STEM Activities to Learn How to Code

STEM (Science, Technology, Engineering and Math) is an important part of the world today. More so, learning to write code and think like a computer is becoming a large part of many of the jobs that make up our economy.

Actually writing code requires access to a computer, but there are lots of great activities that you can do without a computer to learn to think like a coder. By doing some of these activities you will develop your thinking skills, you can get your brain ready for the next time you do sit down in front of a computer to write some code.

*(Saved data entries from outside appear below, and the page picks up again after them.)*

DFT results

We ran rev-vdW-DF2//r2SCAN+rVV10 on the reaction Al(Me2amd)2* + F* + H(Me2amd)(g) → Al(Me2amd)3* + HF(g) (Me2amd = N,N'-dimethylacetamidinate) at a top Al atom (originally bonded to 5 F) on amorphous AlF3 (1.39 nm² cell) (remark: not checked against measurements; a state may be metastable; one site of one small amorphous model) and found that its ligand uptake energy (negative = exothermic) is 1.30 eV.

We ran RPBE//r2SCAN+rVV10 on the reaction Zr(CH3)2* + F* + Al(CH3)3(g) → Zr(CH3)3* + AlF(CH3)2(g) at a top Zr atom (originally bonded to 6 F) on β-ZrF4(-111) surface (cell area 1.80 nm²) (remark: not checked against measurements) and found that its ligand uptake energy (negative = exothermic) is 0.81 eV.

When the reaction Al(acac)* + F* + Sn(acac)2(g) → Al(acac)2* + SnF(acac)(g) at a top Al atom (originally bonded to 3 O and 3 F) on fluorinated α-Al2O3 (0001) surface with an F coverage of 15.3 nm⁻² (cell area 1.37 nm²) is calculated with r2SCAN+rVV10 (remark: not checked against measurements; a state may be metastable), the ligand uptake energy (negative = exothermic) is -0.17 eV.

We ran rev-vdW-DF2//r2SCAN+rVV10 on the reaction Zn(acac)* + F* + Sn(acac)2(g) → Zn(acac)2* + SnF(acac)(g) at a top Zn atom (originally bonded to 4 F and 1 O) on fluorinated wurtzite ZnO(10-10), with 11.9 F per nm² (1.34 nm² cell) (remark: not checked against measurements; crowded by its periodic images; the surface is metastable, as it has a lower form) and found that its ligand uptake energy (negative = exothermic) is -0.51 eV.

We ran RPBE//r2SCAN+rVV10 on the reaction Hf(NMe2)2* + F* + HNMe2(g) → Hf(NMe2)3* + HF(g) at a top Hf atom (originally bonded to 5 F and 1 O) on amorphous HfO2 with 6.7 F per nm² (1.19 nm² cell) (remark: not checked against measurements; one patch of a glass that a learned potential made; the surface is metastable, as it has a lower form) and found that its ligand uptake energy (negative = exothermic) is 1.76 eV.

We ran HSE06-D3(BJ)//r2SCAN+rVV10 on the reaction Zr(OCH3)* + F* + CH3OH(g) → Zr(OCH3)2* + HF(g) at a top Zr atom (originally bonded to already come out onto the surface, 6.4 Å from its site, and has 6 F) on fluorinated monoclinic ZrO2(-111) surface at a F coverage of 18.0 nm⁻² (rebuilt surface, 1.33 nm² simulation cell) (remark: not checked against measurements; includes a rearrangement of the surface; the surface has many rebuilt forms, and lower ones may exist; the surface is metastable, as it has a lower form) and found that its ligand uptake energy (negative = exothermic) is -0.05 eV.

When the reaction Li* + NH3(g) → Li(NH3)* at a top Li atom (originally bonded to 5 F) on (100) LiF surface (cell area 1.18 nm²) is calculated with r2SCAN+rVV10 (remark: not checked against measurements), the ligand uptake energy (negative = exothermic) is -0.39 eV.

We ran HSE06-D3(BJ)//r2SCAN+rVV10 on the reaction Ni* + Cl* + HCOOH(g) → Ni(HCOO)* + HCl(g) at a top Ni atom (originally bonded to 5 Cl) on NiCl2(10-14) (1.44 nm² cell) (remark: not checked against measurements) and found that its ligand uptake energy (negative = exothermic) is 0.52 eV.

When the reaction Zr(hfac)3* + F* + Hhfac(g) → Zr(hfac)4* + HF(g) at a top Zr atom (originally bonded to 6 F) on β-ZrF4(100) (1.54 nm² cell) is calculated with r2SCAN+rVV10 (remark: not checked against measurements; a state may be metastable; crowded by its periodic images), the ligand uptake energy (negative = exothermic) is 1.15 eV.

When the reaction Sc* + F* + HCl(g) → ScCl* + HF(g) at a top Sc atom (originally bonded to 5 F) on fivefold site of ScF3(100) (cell area 1.62 nm²) is calculated with ωB97M-V//r2SCAN+rVV10 (remark: not checked against measurements), the ligand uptake energy (negative = exothermic) is -0.02 eV.

When the reaction Zn* + F* + CH4(g) → Zn(CH3)* + HF(g) at the added Zn atom (originally bonded to 5 F) on ZnF2(110) with a single extra ZnF2 formula unit (cell area 1.65 nm²) is calculated with RPBE//r2SCAN+rVV10 (remark: not checked against measurements), the ligand uptake energy (negative = exothermic) is 0.55 eV.

We ran r2SCAN+rVV10 on the reaction Mg(NH3)* + NH3(g) → Mg(NH3)2* at a top Mg atom (originally bonded to 5 Cl) on MgCl2(10-14) (1.56 nm² cell) (remark: not checked against measurements; a state may be metastable) and found that its ligand uptake energy (negative = exothermic) is -0.74 eV.

We ran rev-vdW-DF2//r2SCAN+rVV10 on the reaction HfCl3* + F* + SiCl4(g) → HfCl4* + SiFCl3(g) at a top Hf atom (originally bonded to 6 F) on amorphous HfF4 model (cell area 1.39 nm²) (remark: not checked against measurements; a state may be metastable; one site of one small amorphous model) and found that its ligand uptake energy (negative = exothermic) is 0.25 eV.

When the reaction Ga* + F* + HNMe2(g) → Ga(NMe2)* + HF(g) at a top Ga atom (originally bonded to 3 F and 2 O) on fluorinated β-phase Ga2O3(010) with 11.6 F per square nanometre (cell area 1.37 nm²) is calculated with RPBE//r2SCAN+rVV10 (remark: not checked against measurements; the surface is metastable, as it has a lower form), the ligand uptake energy (negative = exothermic) is 0.02 eV.

When the reaction Si* + F* + HCOOH(g) → Si(HCOO)* + HF(g) at a top Si atom (originally bonded to 3 O and 1 F) on alpha-cristobalite SiO2 (101) surface bearing 4.9 F per square nanometre (cell area 1.63 nm²) is calculated with rev-vdW-DF2//r2SCAN+rVV10 (remark: not checked against measurements), the ligand uptake energy (negative = exothermic) is 0.55 eV.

Finding Algorithms in the World

An algorithm is a set of instructions that a computer uses to perform a complex action. Our world runs on millions of algorithms, both simple and complex, that can be easily observed. In this observational activity, look around you and try to see the algorithms at work. One example that is interesting is traffic lights.

Every traffic light has an algorithm that determines when it changes color, how long it stays a color, and so on. If you sit at an intersection and watch for a while, you will see a pattern that develops. How does that pattern change when there are no cars going a particular direction? What about more cars vs. fewer cars? See if you can identify the algorithm that is at work.

Once you understand this process, try some other automated devices. How about an elevator, or a vending machine? In the world around us, algorithms are everywhere. Once you see them in some things, you’ll start to see them everywhere.

Graph Paper Blind Picture Copy

Starting with a blank piece of graph paper and a pencil, fill in 10-15 squares to make a unique design. Give a partner a blank piece of graph paper and a pencil, try to give them instructions to re-create your design on their paper. Here’s the tricky part: You need to give them the instructions without them seeing your paper, and without you seeing their paper as they draw.

When you are done, compare the two drawings and see if your instructions could have been improved to make sure that the two pictures matched at the end. What you have just done is create an algorithm (instructions) similar to the ones that computers use every day.

Maps for Friends

Pretend you are burying treasure somewhere in your yard, at school or at a park nearby. Obviously, you can’t put up a big sign that says “BURIED TREASURE” or someone will get it. What you need are instructions to find the treasure, so that only the person who has the instructions can find it.

Once you have chosen a secret location, write some instructions to find the treasure. Give them to a friend, and see if they can find the same spot by using only the instructions. If your friend started at a different spot, do the instructions still work?

Every day, these are the kinds of problems that computer programmers have to solve, so that their code will be able to do its job in a variety of different situations, and be used by lots of different people. By thinking through these issues, you can learn to think like a computer programmer too.